To import the MOJO model, call H2OMOJOModel.read.load(path). In case of Hadoop enabled system, the command by default uses HDFS.

Accessing additional prediction details¶

After computing predictions, the prediction column contains in case of classification problem the predicted label and in case regression problem the predicted number. If we need to access more details for each prediction, set withDetailedPredictionCol to true on H2OMOJOSettings before running the predictions. This will ensure that additional column will be created during predictions, by default named detailed_prediction which contains, for example, predicted probabilities for each predicted label in case of classification problem, shapley values and other information.

Customizing the MOJO Settings¶

We can configure the output and format of predictions via the H2OMOJOSettings. The available options are

predictionCol - Specifies the name of the generated prediction column. Default value is prediction.
detailedPredictionCol - Specifies the name of the generated detailed prediction column. The detailed prediction column, if enabled, contains additional details, such as probabilities, shapley values etc. The default value is detailed_prediction.
withDetailedPredictionCol - Enables or disables the generation of the detailed prediction column. By default, it is disabled.
convertUnknownCategoricalLevelsToNa - Enables or disables conversion of unseen categoricals to NAs. By default, it is disabled.
convertInvalidNumbersToNa - Enables or disables conversion of invalid numbers to NAs. By default, it is disabled.
withContributions - Enables or disables computing Shapley values. Shapley values are generated as a sub-column for the detailed prediction column. Therefore, to compute Shapley values, both this option and withDetailedPredictionCol needs to be enabled. By default, it is disabled.
withLeafNodeAssignments - When enabled, a user can obtain the leaf node assignments after the model traininig has finished. By default, it is disabled.

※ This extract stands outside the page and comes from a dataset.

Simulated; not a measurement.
{"formula": "Bi6ZnO7(PO4)2", "space_group": "C2", "property": "point defect", "of": {"defect": "interstitial Bi"}, "method": {"name": "DD-RSH-CAM supercell at one k-point, with the atoms held where r²SCAN left them after a search in PBEsol, and corrected for its size", "program": "VASP 6.6.1, with our DFT code for the band gap and the permittivities, and pydefect 0.10.1 for the correction"}, "notes": ["Charges from +3 to +1 were calculated, in a supercell of 144 atoms whose images lie 11.2 Å apart. There, at one mean-value k-point, away from Γ, VASP relaxed twelve defect structures with PBEsol, and then, with r²SCAN, the best at each charge that the defect held. A relaxation stops, often at its first step in the second functional, once it is predicted to gain under 4 meV more in the first or 8 meV in the second, and that gain is counted. One that runs out of steps may have up to 50 meV left. The size correction (after Kumagai and Oba) uses a static permittivity of 20 to 38 by axis.", "The search stops at a charge of +3, though the defect has more electrons to lose. So a level may be missing where the Fermi level is low.", "Each charge's spin was chosen at a k-point that splits degenerate levels, and in PBEsol unless another came close there, so a higher one may be the true one. Only its likeliest places were calculated, so a lower one may have been missed. Only the nearest neighbours are listed, so longer bonds may be left out.", "In our tests on nine oxides of Zn, Cd or main-group metals, DD-RSH-CAM's gap was always wider than the measured one, by 0.7 eV on average. So this gap may be too wide, and levels may lie nearer one edge or both than is given.", "The remaining notes are on the crystal's structure and ground state.", "With spin–orbit coupling a gap in r²SCAN is usually too narrow, so it needn't be nearer the real one than the gap without."], "caution": "Some of these results are doubtful; see the notes after them.", "values": {"host_band_gap_eV": 4.98, "stable_charges": [3, 2, 1, 0], "further_charges_may_be_stable": true, "transition_levels": [{"charges": "+3/+2", "above_valence_band_eV": 3.04, "below_conduction_band_eV": 1.94}, {"charges": "+2/+1", "above_valence_band_eV": 3.66, "below_conduction_band_eV": 1.32}, {"charges": "+1/0", "above_valence_band_eV": null, "below_conduction_band_eV": null}]}, "structure": {"cell": {"a": 15.232, "b": 5.456, "c": 17.123, "beta": 104.6}, "sites": [["Bi", "4c", 0.0219, 0, 0.4039], ["Bi", "4c", 0.0278, 0.543, 0.7444], ["Bi", "4c", 0.0709, 1.0072, 0.924], ["Bi", "4c", 0.0958, 0.5032, 0.0881], ["Bi", "4c", 0.1429, 0.0201, 0.244], ["Bi", "4c", 0.2083, 0.4855, 0.3904], ["Zn", "4c", 0.1893, 0.9761, 0.77], ["P", "4c", 0.1389, 0.4371, 0.5754], ["P", "4c", 0.2163, 0.4667, 0.8979], ["O", "2a", 0, 0.26, 0], ["O", "2a", 0, 0.7502, 0], ["O", "4c", 0.0229, 0.7373, 0.1612], ["O", "4c", 0.0327, 0.2333, 0.1595], ["O", "4c", 0.0516, 0.3837, 0.6044], ["O", "4c", 0.0688, 0.911, 0.7099], ["O", "4c", 0.0924, 0.7201, 0.3375], ["O", "4c", 0.0944, 0.2102, 0.3365], ["O", "4c", 0.1409, 0.2719, 0.5026], ["O", "4c", 0.1438, 0.7087, 0.5553], ["O", "4c", 0.1754, 0.6945, 0.8462], ["O", "4c", 0.176, 0.4502, 0.9706], ["O", "4c", 0.1808, 0.2386, 0.8438], ["O", "4c", 0.1795, -0.0239, 0.0835], ["O", "4c", 0.2063, 0.4034, 0.2646], ["O", "4c", 0.2222, 0.3598, 0.6449]], "relaxed_in": "r²SCAN", "starting_structure": "a calculated one from the Materials Project"}, "ground_state": {"method": "r²SCAN", "program": "our DFT code", "energy_above_hull_meV_per_atom": 0, "magnetic_order": "none"}, "notes_on_the_results": {"notes": ["VASP then ran DD-RSH-CAM on three of the defect's structures and on the perfect cell, with the atoms held. Those are the states that were stable in r²SCAN or might become so, and the hybrid hasn't tested any other charge. The valence-band top is the perfect cell's highest level, moved by r²SCAN's step from its k-point to the true top, and the gap of 5.0 eV is DD-RSH-CAM's by our DFT code. These values leave out spin–orbit coupling, which narrows the ground state's gap by 0.39 eV. DD-RSH-CAM's share of exact exchange falls from 100% at short range to 22% at long range, which is the inverse of the crystal's electronic permittivity, and is half way between at 0.4 Å.", "As the Fermi level rises through the gap, the defect's charge goes from +3 to +2, then +1, then 0. (+3/+2) lies 3.04 eV above the valence-band top and 1.94 eV below the conduction-band bottom. (+2/+1) lies 3.66 eV above the valence-band top and 1.32 eV below the conduction-band bottom. (+1/0) isn't settled: at a charge of 0, its electron might trap itself in so polar a crystal, and no distortion that would trap it was calculated. It isn't known whether the defect can turn negative.", "Counting from the valence-band top, the study from r²SCAN's energies, in HSE06's gap of 4.1 eV, has (+3/+2) at 2.34 eV; (+2/+1) at 3.07 eV; (+1/0) not settled. That puts (+3/+2) 1.72 eV and (+2/+1) 0.98 eV below HSE06's conduction-band bottom.", "At a charge of +3, it has 6 O at 2.23 to 2.70 Å, and 4 O atoms have moved 0.8 to 1.0 Å off their sites. At a charge of +2, with one unpaired electron and 61% of the atoms' spin on two Bi, it has 5 O at 2.19 to 2.60 Å, and one Bi atom has moved 1.4 Å away from it. At a charge of +1, it has 4 O at 2.30 to 2.45 Å, and one Bi atom has moved 0.8 Å away from it.", "At a charge of +3, DD-RSH-CAM leaves a force of 0.8 eV/Å, net of any in the perfect cell, on an atom, so that state might gain up to some tenths of an eV by relaxing.", "The remaining notes are on the crystal's structure and ground state.", "The ground state's band edges weren't searched for again with spin–orbit coupling, so its gap with that may be too wide.", "Without spin–orbit coupling, a wide gap in r²SCAN of an oxide of Bi is typically within about 10% of the measured edge of absorption."], "on_the_method": {"known_error": "This sort of defect wasn't checked systematically, but donors' levels deeper than 0.1 eV were 0.4 eV from measured ones on average, and anion vacancies' 0.2 eV."}}, "run_times": {"this_property": ["Our DFT code, r²SCAN DFPT permittivity and Born charges with their ground state (48 atoms, 25 k-points, further k-points of its own for the field's response): 69 s on 16 vCPUs (AMD EPYC).", "Our DFT code, RPA@r²SCAN dielectric matrix at one q-point with its ground state (48 atoms, 3 k-points, 2,872 empty bands, 100 eV screening cutoff): 7.0 min on 16 vCPUs (AMD EPYC).", "Our DFT code, DD-RSH-CAM single point (48 atoms, 12 k-points): 5.2 min on 32 vCPUs (AMD EPYC).", "Our DFT code, DD-RSH-CAM's screened stand-in single point with band energies (48 atoms, 12 k-points, bands at 5 k-points): 8.7 min on 32 vCPUs (AMD EPYC).", "Our DFT code, r²SCAN single point, 2 runs (48 atoms): 20 s (25 k-points) and 49 s (80 k-points) on 16 vCPUs (AMD EPYC).", "Our DFT code, HSE06 single point with band energies (48 atoms, 12 k-points, bands at 5 k-points): 7.1 min on 32 vCPUs (AMD EPYC).", "Our DFT code, r²SCAN single point with band energies (48 atoms, 36 k-points, bands at 4 k-points): 28 s on 16 vCPUs (AMD EPYC).", "Our DFT code, r²SCAN DFPT Γ-point phonons, permittivity and Born charges with their ground state (48 atoms, 25 k-points, further k-points of its own for the field's response): 9.5 min on 16 vCPUs (AMD EPYC).", "pydefect, finite-size charge corrections, 18 runs: 3 to 4 s each on 4 vCPUs (AMD EPYC), summing to 61 s.", "Its runs, timed or not, include those on the perfect crystal, and the semilocal search for the defect's structures."]}}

Methods available on MOJO Model¶

Obtaining Domain Values¶

To obtain domain values of the trained model, we can run getDomainValues() on the model. This call returns a mapping from a column name to it’s domain in a form of array.

Obtaining Model Category¶

The method getModelCategory can be used to get the model category (such as binomial, multinomial etc).

Obtaining Training Params¶

The method getTrainingParams can be used to get map containing all training parameters used in the H2O. It is a map from parameter name to the value. The parameters name use the H2O’s naming structure.

Obtaining Metrics¶

There are several methods to obtain metrics from the MOJO model. All return a map from metric name to its double value.

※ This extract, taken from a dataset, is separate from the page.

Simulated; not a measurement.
{"formula": "SrPdGa", "space_group": "Pbcm", "property": "orbital make-up of the electronic states", "method": {"name": "r²SCAN, with Löwdin's projections of the states", "program": "our DFT code", "known_error": "In our tests on 61 crystals, our DFT code and VASP agreed within 0.05 eV on a centre and 1 point on a share nine times in ten, but another choice of orbitals often changes a share by 10 to 60% of itself, and typically moves a centre by 0.1 eV, or by 0.3 for an early metal's d and 0.7 for a metal's p."}, "notes": ["Our DFT code projects the states on free atoms' orbitals, made orthogonal by Löwdin's method, and our own script averages over energy, so counts and shares are approximate.", "A shell's centre is the mean energy of the middle 80% of its filled states, over all its element's atoms, and its marks are the means around their 10% and 90% points. Its count includes its share of the bonds, so a formally empty shell has one too.", "Energies are from the Fermi level, and states are counted down to −12 eV, or −17 for Ga 4s and Ga 4p. A shell may have gaps between its marks, so its centre is a mean and needn't be a level. Weight in a distant band can pull a mark far out, and the centre too.", "Densities of states are of both spins, and are converged to about 5%, except beside narrow peaks and in dips. Those at the Fermi level are averaged over about 0.1 eV, so beside a steep edge they take in its tail.", "The rest of the states lies in shells that aren't named, such as most elements' outer s, or in no orbital, as between the atoms. Most metals' empty p shells aren't projected on, so their neighbours' counts and shares take in part of that weight.", "The empty d shell of Sr is projected on for the shares, and not for the counts.", "The d shell of Sr is wide enough to take in part of the neighbours' states, so its weight at the Fermi level can be too high."], "values": {"filled_shells": {"Pd 4d": {"electrons_per_atom": 9.4, "centre_eV": -3.33, "lower_mark_eV": -4.3, "upper_mark_eV": -2.4}, "Ga 4s": {"electrons_per_atom": 1.3, "centre_eV": -6.37, "lower_mark_eV": -8.4, "upper_mark_eV": -1.8}, "Ga 4p": {"electrons_per_atom": 2.5, "centre_eV": -2.53, "lower_mark_eV": -5.7, "upper_mark_eV": -0.4}}, "states_at_the_fermi_level_per_eV_per_atom": 0.37, "mean_states_per_eV_per_atom_in_ranges_from_the_fermi_level": {"−1.5 to 0 eV": 0.39, "−0.3 to 0 eV": 0.37, "0 to 0.3 eV": 0.41, "0 to 1.5 eV": 0.57}, "shares_at_the_fermi_level_percent": {"Ga 4p": 35, "Sr 4d": 33, "Pd 4d": 11, "Ga 4s": 5, "the rest": 16}, "states_at_the_fermi_level_per_eV_per_atom_of_its_element": {"Sr 4d": 0.36, "Pd 4d": 0.13, "Ga 4s": 0.06, "Ga 4p": 0.39}}, "structure": {"cell": {"a": 5.932, "b": 7.938, "c": 5.791}, "sites": [["Sr", "4d", 0.1445, 0.0944, 0.25], ["Pd", "4d", 0.3741, 0.4759, 0.25], ["Ga", "4c", 0.6021, 0.25, 0]], "relaxed_in": "r²SCAN", "starting_structure": "a calculated one, made by putting other elements into a structure from the Materials Project or the Crystallography Open Database and relaxing it with the learned potential PET-OMat"}, "ground_state": {"method": "r²SCAN", "program": "our DFT code", "energy_above_hull_meV_per_atom": 51, "magnetic_order": "none"}, "notes_on_the_results": {"notes": ["Within 1.5 eV of the Fermi level the density of states, per eV and atom and averaged over about 0.1 eV, is highest (0.82) at +1.00 eV. Within 1.5 eV of the Fermi level it is lowest (0.35) at −0.80 eV.", "The remaining notes are on the crystal's structure and ground state.", "The crystal lies 51 meV per atom above another structure of this formula, one built by analogy with a form of LaNiGa, in space group P2_1/c."]}, "run_times": {"this_property": ["Our DFT code, r²SCAN single point with density of states, 2 runs (12 atoms, 180 k-points, 1,188-point k-mesh for the density of states): 48 to 85 s each on 16 vCPUs (Intel Xeon).", "Of these, the runs added for the analysis of the shells (methods run: r²SCAN) used 13 vCPU-minutes.", "Of these, the runs added for the analysis of the Fermi level (methods run: r²SCAN) used 23 vCPU-minutes.", "A calculation may also rest on runs that weren't added for it."]}}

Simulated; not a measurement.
{"series": "Adsorption of the carboxylic acids, RCOOH, on fluorinated monoclinic HfO₂(-111), with 18.3 F per nm²", "what_changes": "the group R", "about": "These values are gathered from the members' own records, and the series may have further members that aren't given here. A pair of members is compared in the methods that have both. The methods disagree on it if two put it in opposite orders, each by more than any stated margin, and it's otherwise too close to tell if one is within that margin. Signs are counted likewise. A percentage is null where the mean size is within the margin. Agreement between methods doesn't show that they're right.", "quantities": [{"quantity": "adsorption energy, in eV", "methods_and_checks": ["Plane-wave PAW DFT, with one adsorbate in a periodic slab's cell. A learned potential proposed the poses, r²SCAN+rVV10 relaxed the best, and the other functionals took its lowest structure, which they relaxed again on metals and left as it was elsewhere, so another form may be lower in them. Each value is for the lowest structure found in which the adsorbate stays whole, counted from the clean slab and the free adsorbate, and is negative for binding. A member that reacted in every start has no such value, and is missing. Reactions weren't searched for and no barrier was calculated, so a member with no remark on a lower product may be only metastable too. Members can also differ in their cell, as each one's coverage shows, and unlike surfaces in their slab's thickness and in how fully they're ended."], "members": [{"member": "HCOOH", "note": "0.8 per nm²; O bonded to the surface's Hf at 2.20 Å, hydrogen-bonded, with 1 Hf–F bond of the slab opened; counted from a metastable form of the clean slab; its class is unchecked against measurements", "r²SCAN+rVV10": -1.29, "rev-vdW-DF2": -1.04, "RPBE-D3": -0.73, "HSE06-D3": -1.26, "ωB97M-V": -1.28}, {"member": "AcOH", "note": "0.8 per nm²; O bonded to the surface's Hf at 2.16 Å, hydrogen-bonded, with 1 Hf–F bond of the slab opened; counted from a metastable form of the clean slab; its class is unchecked against measurements", "r²SCAN+rVV10": -1.51, "rev-vdW-DF2": -1.26, "RPBE-D3": -0.94, "HSE06-D3": -1.5, "ωB97M-V": -1.51}, {"member": "EtCOOH", "note": "0.8 per nm²; O bonded to the surface's Hf at 2.17 Å, hydrogen-bonded, with 1 Hf–F bond of the slab opened; counted from a metastable form of the clean slab; its class is unchecked against measurements", "r²SCAN+rVV10": -1.56, "rev-vdW-DF2": -1.27, "RPBE-D3": -0.97, "HSE06-D3": -1.54, "ωB97M-V": -1.56}, {"member": "CF3COOH", "note": "0.8 per nm²; O bonded to the surface's Hf at 2.24 Å, hydrogen-bonded, with 1 Hf–F bond of the slab opened; counted from a metastable form of the clean slab; its class is unchecked against measurements", "r²SCAN+rVV10": -1.24, "rev-vdW-DF2": -0.97, "RPBE-D3": -0.65, "HSE06-D3": -1.17, "ωB97M-V": -1.21}], "agreement": {"margin": 0.05, "all methods": {"on_each_member's_sign": {"agree": 4, "disagree": 0}, "on_each_pair's_order": {"agree": 4, "disagree": 0, "too_close_to_tell": 2}}, "rev-vdW-DF2 against r²SCAN+rVV10": {"on_each_member's_sign": {"agree": 4, "disagree": 0}, "on_each_pair's_order": {"agree": 4, "disagree": 0, "too_close_to_tell": 2}, "mean_difference": 0.265, "mean_absolute_difference_as_percent_of_the_mean_size": 18.9, "mean_absolute_difference_in_changes_between_members_as_percent_of_their_mean_size": 11.9}, "RPBE-D3 against r²SCAN+rVV10": {"on_each_member's_sign": {"agree": 4, "disagree": 0}, "on_each_pair's_order": {"agree": 4, "disagree": 0, "too_close_to_tell": 2}, "mean_difference": 0.578, "mean_absolute_difference_as_percent_of_the_mean_size": 41.2, "mean_absolute_difference_in_changes_between_members_as_percent_of_their_mean_size": 9.3}, "HSE06-D3 against r²SCAN+rVV10": {"on_each_member's_sign": {"agree": 4, "disagree": 0}, "on_each_pair's_order": {"agree": 4, "disagree": 0, "too_close_to_tell": 2}, "mean_difference": 0.0325, "mean_absolute_difference_as_percent_of_the_mean_size": 2.3, "mean_absolute_difference_in_changes_between_members_as_percent_of_their_mean_size": 16.1}, "ωB97M-V against r²SCAN+rVV10": {"on_each_member's_sign": {"agree": 4, "disagree": 0}, "on_each_pair's_order": {"agree": 4, "disagree": 0, "too_close_to_tell": 2}, "mean_difference": 0.01, "mean_absolute_difference_as_percent_of_the_mean_size": 0.7, "mean_absolute_difference_in_changes_between_members_as_percent_of_their_mean_size": 8.5}}}]}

getTrainingMetrics - obtain training metrics
getValidationMetrics - obtain validation metrics
getCrossValidationMetrics - obtain cross validation metrics

We also have method getCurrentMetrics which gets one of the metrics above based on the following algorithm:

If cross validation was used, ie, setNfolds was called and value was higher than zero, this method returns cross validation metrics. If cross validation was not used, but validation frame was used, the method returns validation metrics. Validation frame is used if setSplitRatio was called with value lower than one. If neither cross validation or validation frame was used, this method returns the training metrics.

Obtaining Leaf Node Assignments¶

To obtain the leaf node assignments, please first make sure to set withLeafNodeAssignments and withDetailedPredictionCol to true on your MOJO settings object. The leaf node assignments are now stored in the ${detailedPredictionCol}.leafNodeAssignments column on the dataset obtained from the prediction. Please replace ${detailedPredictionCol} with the actual value of your detailed prediction col. By default, it is detailed_prediction.